Exceptions to defamation
There is a long list of exceptions to the offence of defamation (e.g., it is not defamation to state something that is true and for the public good, or to express an opinion in good faith regarding a public servant's conduct).
"Public good" and "good faith" are questions of fact, to be determined by evidence and not conjecture (Harbhajan Singh v. State of Punjab, AIR 1961 Punj 215). Defences on either count must be decided by considering a range of questions, such as, whether the accused made the imputation with malice, or whether the accused made any enquiries before making the imputation, or whether due care and circumspection were exercised before publishing, or if the accused was satisfied that the imputation was true.
So what can publishing companies do to ensure that they fall within the exception to defamation? Most critically, they must ensure that due care is taken to verify facts and sources. The Supreme Court of India (R. Rajagopal v. State of Tamil Nadu (AIR 1995 SC 264)) held that any publication containing aspects of an individual's private life becomes unobjectionable if such publication is based upon public records, including court records. In the absence of supporting public records, a reasonable verification of facts must be undertaken before publication.

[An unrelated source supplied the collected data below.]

Compound  Space group  System  Method  Calculated VBM–CBM gap [eV]  lab value
B1 gallium mononitride  -  +4.5% biaxial strain in the (110) plane  HISS  1.74  unstrained GaN (2H, P63mc): band gap = 3.44 eV (direct)
K$_3$LuTa$_2$O$_8$  P$\bar{3}$m1  -  DD-r²SCANH  7.66  -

A sheet of Bi2TeSSe was studied in DFT-PBE (remark: doubtful: the cell and its end members may not have kept one structure), where its enthalpy of mixing from the two-dimensional end members Bi2Te2Se and Bi2S2Se of the same structure type equals 30.65 meV per atom. A sheet of Bi6TeS5Se3 was studied in DFT-PBE (remark: doubtful: the cell and its end members may not have kept one structure), where its enthalpy of mixing from the two-dimensional end members Bi2Te2Se and Bi2S2Se of the same structure type equals -6.139 meV per atom. Within PET-OMat-S (machine-learned potential), a sheet of Bi6Te5SSe3 (remark: doubtful: the cell and its end members may not have kept one structure) is found to have an enthalpy of mixing from the two-dimensional end members Bi2Te2Se and Bi2S2Se of the same structure type of 7.764 meV per atom.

r2SCAN run on monoclinic NaScSi₂O₆ (No. 15) finished: mean electron mass = 6.10 electron masses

First-principles data

Calculations on an O atom (bonded to 1 In and 3 Zn at 1.98 to 2.06 Å) in amorphous InGaZnO4 cooled from the melt at 3 K/ps (sample 2, generated by quenching, no defect introduced) with DFT (r2SCAN) (remark: such values missed their lab check; a learned potential made the glass) yield a ¹⁷O C_Q of -2.71 MHz and an asymmetry parameter of the nuclear quadrupole interaction of 0.70.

The issue of territorial jurisdiction when it comes to filing defamation suits is also interesting. The 28 cases filed by the Reliance Group are defamation suits filed in Ahmedabad courts.

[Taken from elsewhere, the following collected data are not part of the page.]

Sn2MgBr6 in P-31m, #162 by PBE0 -> calculated electronic band gap 3.16 eV
Co2Ta3Nb3S12 in P321 by PET-OMat-S (machine-learned potential) -> mean atomic volume 17.0 Å³/atom
PtTiSSe3 in P3m1, #156, neutral Se-site vacancy (V_Se) (site 3 of 3), 24-atom cell, from the pure elements by rev-vdW-DF2 (remark: doubtful: it includes the strain energy of another functional's geometry) -> formation enthalpy 1.66 eV
GaAlAs2 in Cm, (010) surface, 10.1 Å film by DFT-PBE -> electron affinity 4.36 eV
(11-20)-oriented Pb2STe surface in P3m1, #156, 4.3 Å film by DFT-PBE -> electron affinity 3.64 eV
(110)-oriented Zr2HfN3 surface in I4/mmm, #139, 9.1 Å film by DFT-PBEsol -> work function Φ 2.20 eV
AlCo in C2/m, #12 by DFT-PBEsol -> magnetization M 0.22 Bohr magnetons per atom
BaSe3 in P-42_1m, #113, neutral native Se interstitial (Se_i), 32-atom cell, Se-rich by PET-OMAD-S (machine-learned potential) -> formation enthalpy 1.35 eV
BiSb3SeTe5 in Cm, #8, neutral Se-on-Te antisite (Se_Te) (site 2 of 5), 30-atom cell by PBE+D3(BJ) -> mean outward NN displacement Δr around the defect -0.065 Å, maximum displacement of a host atom from its unrelaxed position 0.065 Å
InSc4N5 in R-3m, #166, Ca on the Sc site (Ca_Sc) (site 2 of 2), 25% Ca by optB88-vdW (remark: doubtful: a missing or small moment may come from starting with too little spin, or none) -> net μ_spin per cell 0.000 μ_B, largest local magnetic moment (spin contribution) 0.000 μ_B
(001)-oriented ZnMg2Si2 surface in P2/c, #13, 10.0 Å film by PBE+D4 -> mean density of states in a window of roughly ±0.2 eV centred on E_F 0.147 states/eV per atom
trigonal Te in P3121, (0001) surface, 13.9 Å film by DFT-PBE (remark: doubtful) -> mean nearest-neighbour (NN) spacing 2.820 Å, shortest interatomic distance 2.742 Å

The import of P. Lankesh v. H. Shivappa (Crimes (4) 1995 Knt. 506) is that a defamation case can be filed in any court in whose jurisdiction the defamatory publication is sold. Effectively, for an online publication, or a commonly-available book, any court in the country can try a defamation case.

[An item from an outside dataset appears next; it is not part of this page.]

Calculated properties

Within GGA-PBEsol, Ag2Sn2SiGeSe8 [C2] (-2% biaxial strain in the (010) plane) is found to have a density of electronic states g(E) within roughly 0.4 eV on either side of the Fermi level of 0.359 states/eV per atom, a strain energy of 0.918 meV atom⁻¹ and a mean biaxial stress (tension positive) of -0.279 GPa. Within SCAN, Y2ZnSb4 [P-4m2, tetragonal] (remark: doubtful: it includes the strain energy of another functional's geometry) is found to have a formation energy from the elements of -0.76 eV/atom. Au2AgSb [P4/mmm, tetragonal] was studied in GGA-PBEsol (remark: without LO-TO splitting), where its ω_max(Γ) equals 174 1/cm. Within r²SCAN, In2ScAl5N8 [Cm, monoclinic] is found to have a cell volume per atom of 12.1 Å3/atom.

zircon-type scandium arsenate (110) (I41/amd), film thickness 9.7 Å / PBE / average nearest-neighbor distance 1.791 Å / slab thickness between the outermost nuclei 9.182 Å / shortest nearest-neighbor distance 1.708 Å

Gujarat is especially popular because of lenient procedural state laws, which limit the court fees for filing a suit at Rs 75,000, regardless of the value of the claim. In other states, court fees tend to be linked to the suit's valuation itself. Therefore, strategically, Gujarat courts are particularly convenient for suits that make claims for large sums of damages.
An "unreasonable restriction" to freedom of speech?
Despite a host of protections and exceptions in place, defamation suits tend to be used for strategic purposes, to muzzle critics and naysayers into silence. Courts are very careful in weighing the merits of defamation suits, and many cases do not conclude in favour of the aggrieved persons. However, arguably, the long intervening period between the filing of the suit and the issuance of the final decision – and any temporary restrictions on authors and publishers – serves as a form of censorship.
As a result, defamation – and criminal defamation especially, which can lead to imprisonment for up to two years and a fine – has met with much criticism and opposition. Dozens of suits have been filed arguing that defamation law unfairly imposes "unreasonable" restrictions on free speech.
Most recently, in Subramaniam Swamy v. Union of India (W.P. (Crl) 184 of 2014), the petitioner argued that any attempt to fetter or bind the expression of public opinion, perception and criticism, by launching criminal prosecution, would affect the health of the democracy. The Supreme Court, however, upheld the constitutional validity of criminal defamation, stating that the right to free speech cannot mean that one citizen can defame the other.
Defamation is a knotty issue, and remains a polarising subject, used and abused by some, and deeply affecting professions and trades of others. Although judicial precedent has tried to sort some questions out, there are fundamental constitutional questions around the criminal offence and civil tort of defamation that are as yet unresolved.